Assigned task 1 :: According to the abstract below, why does the workflow run large-scale electronic structure calculations? Answer in one to three sentences.
Assigned task 2 ::
Please answer these questions from the abstract below:
(a) In which room was the session held?
(b) What tool auto-generates the material databases?
(c) Who chaired the session?

Supplied passage: Begin

Bulletin of the American Physical Society
APS March Meeting 2018
Monday–Friday, March 5–9, 2018; Los Angeles, California
Session B34: Petascale Science and Beyond: Applications and Opportunities for Materials, Chemical, and Bio Physics II
11:15 AM–2:15 PM,
Monday, March 5, 2018
LACC Room: 409A
Sponsoring Units: DCOMP DBIO DCP DCMP
Chair: Jack Wells, Oak Ridge National Lab
Abstract: B34.00001 : Data-driven Molecular Engineering of Solar-Powered Windows using Materials Database Auto-Generation Tools with Large-Scale Data-Mining*
11:15 AM–11:51 AM
Large-scale data-mining workflows are increasingly able to predict successfully new chemicals that possess a targeted functionality. The success of such materials discovery approaches is nonetheless contingent upon having the right data source to mine, adequate supercomputing facilities and workflows to enable this mining, and algorithms that suitably encode structure-function relationships as data-mining workflows which progressively short list data toward the prediction of a lead material for experimental validation.
This talk describes how to met these data science requirements via a large-scale data-mining case study that aims to discover new materials for solar-powered windows. In particular, the presentation shows how to auto-generate large material databases of photovoltaic-relevant experimental information from documents, using natural language processing and machine learning, via our ChemDataExtractor tool . Machine learning is then employed to populate any missing experimental data. A workflow that executes large-scale electronic structure calculations to afford a computational counterpart to these experimental data is then described. These wavefunction calculations are used to extend knowledge beyond experiment. The resulting large database of chemical structures and their optical properties is then mined for materials discovery using algorithms that are encoded forms of structure-function relationships. These molecular design rules progressively filter the parent set of chemicals until a lead candidate appears, which is experimentally validated.

Supplied passage: End
Information: Begin

Relaxed structures: Ba2LaTaO6

In Ba2LaTaO6, one Ta atom in 4 was replaced by Li, Sr or Pt. All runs used one cell of 40 atoms, in which the atoms and the lattice relaxed.

Li substituting for Ta in Ba2LaTaO6 (R-3), 1 in 4, spin-polarized, relaxed in r2SCAN:
{"group": "R-3", "cell": {"a": 12.334, "c": 14.757}, "sites": [["Ba", "6c", 0, 0, 0.2575], ["Ba", "18f", 0.0063, 0.5026, 0.2511], ["La", "3a", 0, 0, 0], ["La", "9e", 0, 0.5, 0], ["Li", "3b", 0, 0, 0.5], ["O", "18f", 0.0155, 0.2269, 0.7583], ["O", "18f", 0.022, 0.731, 0.7518], ["O", "18f", 0.057, 0.8731, 0.9104], ["O", "18f", 0.0609, 0.1657, 0.4194], ["Ta", "9d", 0, 0.5, 0.5]]}

Li substituting for Ta in Ba2LaTaO6 (R-3), 1 in 4, spin-polarized, relaxed in PBEsol:
{"group": "R-3", "cell": {"a": 12.247, "c": 14.595}, "sites": [["Ba", "6c", 0, 0, 0.2601], ["Ba", "18f", 0.0067, 0.5033, 0.2512], ["La", "3a", 0, 0, 0], ["La", "9e", 0, 0.5, 0], ["Li", "3b", 0, 0, 0.5], ["O", "18f", 0.0163, 0.2247, 0.7565], ["O", "18f", 0.0206, 0.7274, 0.7521], ["O", "18f", 0.0554, 0.8716, 0.9113], ["O", "18f", 0.0574, 0.1653, 0.4194], ["Ta", "9d", 0, 0.5, 0.5]]}

Li substituting for Ta in Ba2LaTaO6 (R-3), 1 in 4, spin-polarized, relaxed in r2SCAN+D3(BJ)-ATM:
{"group": "R-3", "cell": {"a": 12.299, "c": 14.717}, "sites": [["Ba", "6c", 0, 0, 0.2568], ["Ba", "18f", 0.0072, 0.5028, 0.251], ["La", "3a", 0, 0, 0], ["La", "9e", 0, 0.5, 0], ["Li", "3b", 0, 0, 0.5], ["O", "18f", 0.0144, 0.2265, 0.7592], ["O", "18f", 0.023, 0.7317, 0.7504], ["O", "18f", 0.0556, 0.8721, 0.9101], ["O", "18f", 0.0621, 0.1653, 0.4198], ["Ta", "9d", 0, 0.5, 0.5]]}

Sr substituting for Ta in Ba2LaTaO6 (R-3), 1 in 4, spin-polarized, relaxed in r2SCAN:
{"group": "R-3", "cell": {"a": 12.42, "c": 15.023}, "sites": [["Ba", "6c", 0, 0, 0.2511], ["Ba", "18f", 0.0152, 0.5101, 0.7481], ["La", "3a", 0, 0, 0], ["La", "9e", 0, 0.5, 0], ["O", "18f", 0.0047, 0.7221, 0.7718], ["O", "18f", 0.0294, 0.2328, 0.7466], ["O", "18f", 0.0356, 0.1708, 0.4093], ["O", "18f", 0.0796, 0.8963, 0.9125], ["Sr", "3b", 0, 0, 0.5], ["Ta", "9d", 0, 0.5, 0.5]]}

Sr substituting for Ta in Ba2LaTaO6 (R-3), 1 in 4, spin-polarized, relaxed in PBEsol:
{"group": "R-3", "cell": {"a": 12.338, "c": 14.892}, "sites": [["Ba", "6c", 0, 0, 0.2545], ["Ba", "18f", 0.0145, 0.5089, 0.7476], ["La", "3a", 0, 0, 0], ["La", "9e", 0, 0.5, 0], ["O", "18f", 0.004, 0.7191, 0.772], ["O", "18f", 0.0294, 0.2308, 0.7459], ["O", "18f", 0.0322, 0.1685, 0.4075], ["O", "18f", 0.0775, 0.8937, 0.9135], ["Sr", "3b", 0, 0, 0.5], ["Ta", "9d", 0, 0.5, 0.5]]}

Sr substituting for Ta in Ba2LaTaO6 (R-3), 1 in 4, spin-polarized, relaxed in r2SCAN+D3(BJ)-ATM:
{"group": "R-3", "cell": {"a": 12.394, "c": 14.972}, "sites": [["Ba", "6c", 0, 0, 0.2512], ["Ba", "18f", 0.0151, 0.51, 0.7482], ["La", "3a", 0, 0, 0], ["La", "9e", 0, 0.5, 0], ["O", "18f", 0.0047, 0.7218, 0.7717], ["O", "18f", 0.0293, 0.2325, 0.7464], ["O", "18f", 0.0355, 0.1709, 0.4096], ["O", "18f", 0.0792, 0.896, 0.9125], ["Sr", "3b", 0, 0, 0.5], ["Ta", "9d", 0, 0.5, 0.5]]}

Pt substituting for Ta in Ba2LaTaO6 (R-3), 1 in 4, spin-polarized, relaxed in r2SCAN:
{"group": "R-3", "cell": {"a": 12.263, "c": 14.812}, "sites": [["Ba", "6c", 0, 0, 0.2505], ["Ba", "18f", 0.0059, 0.5012, 0.2519], ["La", "3a", 0, 0, 0], ["La", "9e", 0, 0.5, 0], ["O", "18f", 0.0105, 0.2274, 0.7619], ["O", "18f", 0.024, 0.7348, 0.7482], ["O", "18f", 0.0546, 0.872, 0.9092], ["O", "18f", 0.0608, 0.1525, 0.4236], ["Pt", "3b", 0, 0, 0.5], ["Ta", "9d", 0, 0.5, 0.5]]}

Pt substituting for Ta in Ba2LaTaO6 (R-3), 1 in 4, spin-polarized, relaxed in PBEsol:
{"group": "R-3", "cell": {"a": 12.188, "c": 14.668}, "sites": [["Ba", "6c", 0, 0, 0.2506], ["Ba", "18f", 0.0065, 0.501, 0.2526], ["La", "3a", 0, 0, 0], ["La", "9e", 0, 0.5, 0], ["O", "18f", 0.0098, 0.2246, 0.7619], ["O", "18f", 0.025, 0.733, 0.7465], ["O", "18f", 0.0513, 0.8691, 0.9096], ["O", "18f", 0.06, 0.1528, 0.4231], ["Pt", "3b", 0, 0, 0.5], ["Ta", "9d", 0, 0.5, 0.5]]}

Pt substituting for Ta in Ba2LaTaO6 (R-3), 1 in 4, spin-polarized, relaxed in r2SCAN+D3(BJ)-ATM:
{"group": "R-3", "cell": {"a": 12.239, "c": 14.772}, "sites": [["Ba", "6c", 0, 0, 0.2505], ["Ba", "18f", 0.0061, 0.5012, 0.2519], ["La", "3a", 0, 0, 0], ["La", "9e", 0, 0.5, 0], ["O", "18f", 0.0103, 0.227, 0.762], ["O", "18f", 0.0242, 0.7346, 0.7479], ["O", "18f", 0.0541, 0.8715, 0.9093], ["O", "18f", 0.0608, 0.1526, 0.4236], ["Pt", "3b", 0, 0, 0.5], ["Ta", "9d", 0, 0.5, 0.5]]}

Relaxed structures: Fm-3m MgO(100) on Pnma ThS2(100)

4 cells of MgO(100) on 1 of ThS2(100), with [001] along [010]; the film is strained by +3.0% and +2.4% in the plane and −1.2% along its normal. The learned potential PET-MAD placed the film on the substrate, for up to three pairs of terminations. DFT then relaxed up to 6 Å on each side of the interface, with the rest of the substrate held and the rest of the film rigid, and the same atoms of each slab alone.

The interface (36 Mg, 36 O, 28 S and 14 Th atoms), relaxed in r2SCAN+rVV10:
114
Lattice="4.2853 0 0 0 8.6242 0 0 0 57.6" pbc="T T F"
S 1.071 6.883 6.653
S 3.212 4.222 7.178
Th 3.212 7.221 8.25
Th 1.069 3.412 8.585
S 1.073 0.678 8.844
S 1.069 5.776 10.025
S 3.212 2.836 10.531
S 3.215 8.03 11.084
Th 1.072 1.033 11.91
Th 3.214 5.377 12.078
S 1.071 3.708 12.774
S 1.071 7.197 13.581
S 3.214 1.428 13.999
S 3.214 4.916 14.806
Th 1.071 3.29 15.602
Th 3.214 7.602 15.613
S 1.071 0.604 16.409
S 1.071 5.74 17.216
S 3.214 2.884 17.634
S 3.214 8.02 18.441
Th 1.071 1.022 19.236
Th 3.214 5.334 19.248
S 1.071 3.708 20.044
S 1.071 7.197 20.85
S 3.214 1.428 21.269
S 3.214 4.916 22.076
Th 1.071 3.29 22.871
Th 3.214 7.602 22.883
S 1.071 0.604 23.678
S 1.071 5.74 24.485
S 3.214 2.884 24.903
S 3.214 8.02 25.71
Th 1.071 1.033 26.437
Th 3.215 5.358 26.614
S 1.072 3.722 27.384
S 1.072 7.182 28.017
S 3.215 1.441 28.45
S 3.215 4.971 29.663
Th 3.216 7.736 30.023
Th 1.073 2.96 30.161
S 1.073 8.276 31.473
S 3.216 2.311 31.646
Mg 3.223 2.136 34.393
O 1.08 2.153 34.389
O 3.223 4.317 34.396
O 1.08 6.43 34.385
Mg 1.08 8.603 34.398
O 3.223 8.581 34.386
Mg 1.08 4.296 34.466
Mg 3.223 6.444 34.46
Mg 1.08 2.129 36.471
O 3.223 2.136 36.473
O 1.08 4.293 36.496
Mg 3.223 4.286 36.487
O 3.223 6.448 36.495
Mg 1.08 6.454 36.486
O 1.08 8.602 36.473
Mg 3.223 8.609 36.47
O 1.08 2.133 38.547
Mg 3.223 2.133 38.55
Mg 1.08 8.605 38.55
O 3.223 8.606 38.547
Mg 1.08 4.29 38.556
O 3.223 4.289 38.553
O 1.08 6.45 38.553
Mg 3.223 6.45 38.555
Mg 1.08 2.136 40.621
O 3.223 2.136 40.621
O 1.08 4.292 40.621
Mg 3.223 4.292 40.621
Mg 1.08 6.448 40.621
O 3.223 6.448 40.621
O 1.08 8.604 40.621
Mg 3.223 8.604 40.621
O 1.08 2.136 42.687
Mg 3.223 2.136 42.687
Mg 1.08 4.292 42.687
O 3.223 4.292 42.687
O 1.08 6.448 42.687
Mg 3.223 6.448 42.687
Mg 1.08 8.604 42.687
O 3.223 8.604 42.687
Mg 1.08 2.136 44.754
O 3.223 2.136 44.754
O 1.08 4.292 44.754
Mg 3.223 4.292 44.754
Mg 1.08 6.448 44.754
O 3.223 6.448 44.754
O 1.08 8.604 44.754
Mg 3.223 8.604 44.754
O 1.078 2.134 46.809
Mg 3.22 2.134 46.824
Mg 1.078 4.29 46.824
O 3.221 4.29 46.809
O 1.078 6.446 46.809
Mg 3.22 6.446 46.824
Mg 1.078 8.602 46.824
O 3.221 8.602 46.809
Mg 1.08 2.135 48.892
O 3.221 2.133 48.874
O 1.078 4.289 48.874
Mg 3.223 4.291 48.892
Mg 1.08 6.447 48.892
O 3.221 6.445 48.874
O 1.078 8.601 48.874
Mg 3.223 8.603 48.892
Mg 3.223 2.133 50.95
Mg 1.08 4.289 50.95
Mg 3.223 6.445 50.95
Mg 1.08 8.601 50.95
O 1.079 2.133 50.973
O 3.222 4.289 50.973
O 1.079 6.445 50.973
O 3.222 8.601 50.973

The strained slab of Fm-3m MgO(100) alone (36 Mg and 36 O atoms), relaxed in r2SCAN+rVV10:
72
Lattice="4.2853 0 0 0 8.6242 0 0 0 30.24" pbc="T T F"
O 1.082 2.135 6.821
O 3.224 4.291 6.821
O 1.082 6.447 6.821
O 3.224 8.603 6.821
Mg 3.224 2.135 6.865
Mg 1.082 4.291 6.865
Mg 3.224 6.447 6.865
Mg 1.082 8.603 6.865
Mg 1.082 2.135 8.911
O 3.224 2.135 8.918
O 1.082 4.291 8.918
Mg 3.224 4.291 8.911
Mg 1.082 6.447 8.911
O 3.224 6.447 8.918
O 1.082 8.603 8.918
Mg 3.224 8.603 8.911
O 1.082 2.135 10.983
Mg 3.224 2.135 10.985
Mg 1.082 4.291 10.985
O 3.224 4.291 10.983
O 1.082 6.447 10.983
Mg 3.224 6.447 10.985
Mg 1.082 8.603 10.985
O 3.224 8.603 10.983
Mg 1.082 2.135 13.053
O 3.224 2.135 13.053
O 1.082 4.291 13.053
Mg 3.224 4.291 13.053
Mg 1.082 6.447 13.053
O 3.224 6.447 13.053
O 1.082 8.603 13.053
Mg 3.224 8.603 13.053
O 1.082 2.135 15.12
Mg 3.224 2.135 15.12
Mg 1.082 4.291 15.12
O 3.224 4.291 15.12
O 1.082 6.447 15.12
Mg 3.224 6.447 15.12
Mg 1.082 8.603 15.12
O 3.224 8.603 15.12
Mg 1.082 2.135 17.187
O 3.224 2.135 17.187
O 1.082 4.291 17.187
Mg 3.224 4.291 17.187
Mg 1.082 6.447 17.187
O 3.224 6.447 17.187
O 1.082 8.603 17.187
Mg 3.224 8.603 17.187
O 1.08 2.133 19.241
O 3.223 4.289 19.241
O 1.08 6.445 19.241
O 3.223 8.601 19.241
Mg 3.222 2.134 19.256
Mg 1.08 4.29 19.256
Mg 3.222 6.446 19.256
Mg 1.08 8.602 19.256
Mg 1.082 2.134 21.324
O 3.222 2.132 21.306
O 1.08 4.288 21.306
Mg 3.224 4.29 21.324
Mg 1.082 6.446 21.324
O 3.222 6.444 21.306
O 1.08 8.601 21.306
Mg 3.224 8.602 21.324
O 1.081 2.132 23.405
Mg 3.224 2.132 23.382
Mg 1.082 4.288 23.382
O 3.224 4.288 23.405
O 1.081 6.444 23.405
Mg 3.224 6.444 23.382
Mg 1.082 8.6 23.382
O 3.224 8.6 23.405

Relaxed surfaces of ClCN (Pmmn)

Miller indices refer to the conventional cell with roughly a = 5.5 Å, b = 3.9 Å, c = 5.7 Å. A slab's termination, or an adsorbate's site, needn't be the most stable one. Unless it was free, the lattice is the bulk crystal's, which may come from another functional.

A (110) slab (10 C, 10 Cl and 10 N atoms), relaxed in r2SCAN:
30
Lattice="5.7079 0 0 0 6.802 0 0 0 26.5191" pbc="T T F"
Cl 0.869 1.021 6.759
C 2.483 1.015 6.775
N 3.641 1.012 6.783
N 2.067 4.413 6.783
C 3.225 4.416 6.775
Cl 4.839 4.422 6.759
N 2.066 0 10.014
C 3.224 0 10.015
Cl 0.871 3.4 10.015
C 2.484 3.401 10.015
N 3.642 3.401 10.014
Cl 4.836 6.801 10.015
N 2.066 2.382 13.26
C 3.225 2.382 13.26
Cl 4.837 2.382 13.26
Cl 0.871 5.783 13.26
C 2.483 5.783 13.26
N 3.642 5.783 13.26
Cl 0.871 1.364 16.504
C 2.484 1.363 16.504
N 3.642 1.363 16.505
N 2.066 4.764 16.505
C 3.224 4.764 16.504
Cl 4.836 4.765 16.504
C 3.225 0.348 19.744
N 2.067 0.351 19.736
C 2.483 3.749 19.744
N 3.641 3.752 19.736
Cl 4.839 0.342 19.76
Cl 0.869 3.743 19.76

A (110) slab (10 C, 10 Cl and 10 N atoms), relaxed in r2SCAN:
30
Lattice="5.7079 0 0 0 6.802 0 0 0 29.7639" pbc="T T F"
N 2.055 6.778 6.802
C 3.213 6.783 6.791
Cl 4.83 6.791 6.771
N 2.072 2.372 10.034
C 3.23 2.373 10.02
Cl 4.844 2.377 9.998
Cl 0.878 5.775 10.024
C 2.49 5.772 10.017
N 3.649 5.769 10.01
Cl 0.876 1.359 13.26
C 2.488 1.359 13.258
N 3.647 1.359 13.257
N 2.07 4.76 13.261
C 3.229 4.76 13.26
Cl 4.841 4.759 13.259
N 2.061 0.349 16.507
C 3.22 0.349 16.506
Cl 4.832 0.348 16.504
C 2.479 3.749 16.503
N 3.638 3.749 16.503
Cl 0.867 3.75 16.505
C 3.218 2.738 19.747
Cl 4.83 2.735 19.74
C 2.478 6.136 19.744
N 3.636 6.138 19.729
N 2.059 2.74 19.753
Cl 0.864 6.133 19.766
Cl 0.878 1.718 22.993
C 2.495 1.726 22.973
N 3.652 1.731 22.962

A (130) slab (16 C, 16 Cl and 16 N atoms), relaxed in r2SCAN:
48
Lattice="5.7079 0 0 0 16.9345 0 0 0 23.9665" pbc="T T F"
N 2.063 0.008 6.795
C 3.221 0.003 6.783
Cl 4.836 16.929 6.758
Cl 0.874 3.15 8.066
C 2.487 3.137 8.078
N 3.645 3.131 8.081
N 2.064 11.613 8.098
C 3.222 11.611 8.085
Cl 4.837 11.604 8.059
N 2.066 6.271 9.387
C 3.225 6.277 9.381
Cl 4.838 6.291 9.365
C 2.484 14.749 9.374
N 3.643 14.747 9.365
Cl 0.872 14.751 9.382
N 2.067 0.957 10.681
C 3.226 0.956 10.68
Cl 4.838 0.955 10.678
Cl 0.871 9.424 10.686
C 2.483 9.423 10.678
N 3.641 9.421 10.669
Cl 0.871 4.098 11.986
C 2.483 4.098 11.983
N 3.642 4.099 11.98
N 2.066 12.565 11.986
C 3.225 12.565 11.983
Cl 4.837 12.565 11.981
N 2.066 7.242 13.297
C 3.225 7.241 13.289
Cl 4.837 7.24 13.281
Cl 0.87 15.709 13.289
C 2.482 15.708 13.287
N 3.641 15.706 13.285
N 2.065 1.917 14.601
C 3.224 1.915 14.592
Cl 4.836 1.913 14.585
Cl 0.87 10.373 14.601
C 2.483 10.386 14.586
N 3.641 10.392 14.58
Cl 0.871 5.059 15.908
C 2.486 5.053 15.882
N 3.644 5.05 15.869
N 2.062 13.532 15.885
C 3.221 13.527 15.888
Cl 4.834 13.514 15.901
Cl 0.872 16.669 17.208
C 2.487 16.661 17.183
N 3.645 16.656 17.172

A (010) slab (16 C, 16 Cl and 16 N atoms), relaxed in r2SCAN:
48
Lattice="5.7079 0 0 0 10.9661 0 0 0 29.6412" pbc="T T F"
N 2.061 0 6.797
C 3.219 0 6.782
Cl 4.834 0 6.758
C 2.486 2.738 8.786
N 3.645 2.729 8.79
Cl 0.873 2.755 8.777
Cl 0.873 8.212 8.777
C 2.486 8.228 8.786
N 3.645 8.237 8.79
N 2.065 0 10.796
C 3.223 0 10.795
Cl 4.836 0 10.795
N 2.07 5.483 10.788
C 3.228 5.483 10.794
Cl 4.84 5.483 10.8
Cl 0.869 2.742 12.808
C 2.482 2.742 12.809
N 3.64 2.742 12.809
Cl 0.869 8.224 12.808
C 2.482 8.224 12.809
N 3.64 8.224 12.809
N 2.066 0 14.821
C 3.225 0 14.82
Cl 4.837 0 14.82
N 2.066 5.483 14.82
C 3.225 5.483 14.821
Cl 4.837 5.483 14.821
Cl 0.869 2.741 16.833
C 2.482 2.741 16.833
N 3.64 2.741 16.832
Cl 0.869 8.225 16.833
C 2.482 8.225 16.833
N 3.64 8.225 16.832
C 3.228 0 18.848
Cl 4.84 0 18.841
N 2.065 5.483 18.845
C 3.223 5.483 18.846
Cl 4.836 5.483 18.846
N 2.07 0 18.853
Cl 0.873 2.729 20.865
C 2.486 2.745 20.856
N 3.645 2.754 20.851
Cl 0.873 8.238 20.865
C 2.486 8.221 20.856
N 3.645 8.212 20.851
N 2.061 5.483 22.845
C 3.219 5.483 22.859
Cl 4.834 5.483 22.883

A (210) slab (10 C, 10 Cl and 10 N atoms), relaxed in r2SCAN:
30
Lattice="5.7079 0 0 0 9.7404 0 0 0 23.7366" pbc="T T F"
N 2.063 9.687 6.801
C 3.221 9.702 6.786
Cl 4.836 9.724 6.761
Cl 0.874 6.507 7.897
C 2.487 6.508 7.912
N 3.646 6.508 7.92
C 3.225 3.306 9.043
Cl 4.838 3.303 9.024
N 2.066 3.309 9.053
Cl 0.871 0.108 10.173
C 2.483 0.109 10.17
N 3.642 0.111 10.169
C 3.225 6.65 11.302
Cl 4.837 6.649 11.301
N 2.067 6.651 11.303
Cl 0.871 3.452 12.436
C 2.483 3.451 12.435
N 3.641 3.45 12.434
N 2.066 0.25 13.568
C 3.224 0.251 13.566
Cl 4.837 0.252 13.564
Cl 0.87 6.799 14.713
C 2.483 6.795 14.694
N 3.642 6.792 14.683
N 2.062 3.593 15.817
C 3.22 3.594 15.825
Cl 4.834 3.594 15.84
N 3.645 0.414 16.936
Cl 0.872 0.377 16.976
C 2.487 0.399 16.951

Information: End

Task output 1 :: The calculations provide a computational counterpart to the experimental data drawn from documents. These wavefunction calculations are used to extend knowledge beyond what experiment provides.

Task output 2 ::
(a) LACC Room 409A
(b) ChemDataExtractor
(c) Jack Wells, Oak Ridge National Lab